Questions and Solutions
Question 1:
Find the rate of change of the area of a circle with respect to its radius \( r \) when (a) \( r = 3\;\text{cm} \), (b) \( r = 4\;\text{cm} \).
Question 2:
The volume of a cube is increasing at the rate of \( 8\;\text{cm}^3/\text{s} \). How fast is the surface area increasing when the length of its edge is \( 12\;\text{cm} \)?
Question 3:
An edge of a variable cube is increasing at the rate of \( 3\;\text{cm}/\text{s} \). How fast is the volume of the cube increasing when the edge is \( 10\;\text{cm} \) long?
Question 4:
A stone is dropped into a quiet lake and waves move in circles at the speed of \( 5\;\text{cm}/\text{s} \). At the instant when the radius of the circular wave is \( 8\;\text{cm} \), how fast is the enclosed area increasing?
Question 5:
The radius of a circle is increasing at the rate of \( 0.7\;\text{cm}/\text{s} \). What is the rate of increase of its circumference?
Question 6:
The length \( x \) of a rectangle is decreasing at the rate of \( 5\;\text{cm}/\text{min} \) and the width \( y \) is increasing at the rate of \( 4\;\text{cm}/\text{min} \).

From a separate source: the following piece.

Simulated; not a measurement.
{"formula": "LaMnGe3", "space_group": "P6_3/mmc", "property": "magnetic ground state among collinear orders", "method": {"name": "r²SCAN", "program": "dft", "known_error": "On metals of V to Ni other than oxides and halides in our tests, it told rightly whether a magnet has a net moment or is an antiferromagnet in 82 of 96, made strong magnets' net moments 14% too large on average, and gave moments to 13 of 22 that have no magnetic order. Its competing phases and elements may have used any of our builds. Put on one zero, their energies agreed within 0.13 meV per atom in nine of ten, but about one magnetic run in fifty ended in another state."}, "notes": ["The moments are spins alone, and a site's is that within a sphere whose radius is about 0.4 of its atom's shortest bond.", "The polarisation is averaged over about 0.1 eV.", "Moments that are too large can reverse the polarisation's sign, as they do in iron.", "In our tests r²SCAN made most magnetic metals' net moments too large, a few by over half. A weak moment can be several times too large, and even a large one may not be real."], "caution": "Some of these results are doubtful; see the notes after them.", "structure": {"cell": {"a": 6.235, "c": 5.969}, "sites": [["La", "2c", "1/3", "2/3", 0.25], ["Mn", "2a", 0, 0, 0], ["Ge", "6h", 0.8041, 0.6082, 0.25]], "relaxed_in": "r²SCAN", "starting_structure": "a calculated one from the Alexandria database"}, "values": {"magnetic_order": "ferromagnetic", "kind_of_order_is_decided_in_this_method": true, "net_moment_μB_per_formula_unit": 3.12, "magnetisation_T": 0.36, "site_moments_μB": {"La": -0.03, "Mn": 3.43, "Ge": -0.06}, "spin_polarisation_at_fermi_level_percent": 44, "list_of_orders": [{"order": "parallel spins", "energy_meV_per_magnetic_atom": 0}, {"order": "spins opposed in none of the Mn–Mn pairs at 2.98 Å and 1/3 at 6.24 Å", "energy_meV_per_magnetic_atom": 46}, {"order": "spins opposed in half of the Mn–Mn pairs at 2.98 Å and 2/3 at 6.24 Å", "energy_meV_per_magnetic_atom": 80}, {"order": "spins opposed in all of the Mn–Mn pairs at 2.98 Å and 2/3 at 6.24 Å", "energy_meV_per_magnetic_atom": 93}]}, "ground_state": {"method": "r²SCAN", "program": "dft", "energy_above_hull_meV_per_atom": 50}, "notes_on_the_results": {"notes": ["By their coarse meshes of k-points, the list's energies can be several meV off.", "Learned potentials relaxed some other structures of this formula and put them higher, and DFT didn't calculate them, so one may still be lower.", "This is the lowest state found from seven collinear starts. The list's distances and energies, per Mn, are from rougher runs with fewer k-points, on the structure relaxed from parallel spins. With the two compared states relaxed and with the full k-points, the best other state of short period (spins opposed in all of the pairs at 2.98 Å and 2/3 at 6.24 Å) lies 85 meV per Mn higher. An order that turns over less often, as with two layers up and two down, or unevenly, as with one spin in four, lies closer to parallel spins, at +43 meV per Mn with the full k-points, but isn't counted as the best other state. At least one more order whose period is longer than the shortest in its direction lies closer too, and isn't counted either. The list leaves out further states, from +95 up."]}}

When \( x = 8\;\text{cm} \) and \( y = 6\;\text{cm} \), find the rates of change of (a) the perimeter, and (b) the area of the rectangle.
Question 7:
A balloon, which always remains spherical on inflation, is being inflated by pumping in 900 cubic centimeters of gas per second. Find the rate at which the radius of the balloon increases when the radius is \( 15\;\text{cm} \).
Question 8:
A balloon, which always remains spherical has a variable radius. Find the rate at which its volume is increasing with the radius when the latter is \( 10\;\text{cm} \).
Question 9:
A ladder \( 5\;\text{m} \) long is leaning against a wall. The bottom of the ladder is pulled along the ground, away from the wall, at the rate of \( 2\;\text{cm}/\text{s} \). How fast is its height on the wall decreasing when the foot of the ladder is \( 4\;\text{m} \) away from the wall?
Question 10:
A particle is moving along the curve \( 6y = x^3 + 2 \). Find the points on the curve at which the \( y \)-coordinate is changing 8 times as fast as the \( x \)-coordinate.
Question 11:
The radius of an air bubble is increasing at the rate of \( \frac{1}{2}\;\text{cm}/\text{s} \). At what rate is the volume of the bubble increasing when the radius is \( 1\;\text{cm} \)?
Question 12:
A balloon, which always remains spherical, has a variable diameter \( \frac{3}{2}(2x + 1) \). Find the rate of change of its volume with respect to \( x \).
Question 13:
Sand is pouring from a pipe at the rate of \( 12\;\text{cm}^3/\text{s} \). The falling sand forms a cone on the ground in such a way that the height of the cone is always one-sixth of the radius of the base. How fast is the height of the sand cone increasing when the height is \( 4\;\text{cm} \)?
Question 14:
The rate of change of the area of a circle with respect to its radius \( r \) at \( r = 6\;\text{cm} \) is: (A) \( 10\pi \) (B) \( 12\pi \) (C) \( 8\pi \) (D) \( 12\pi \)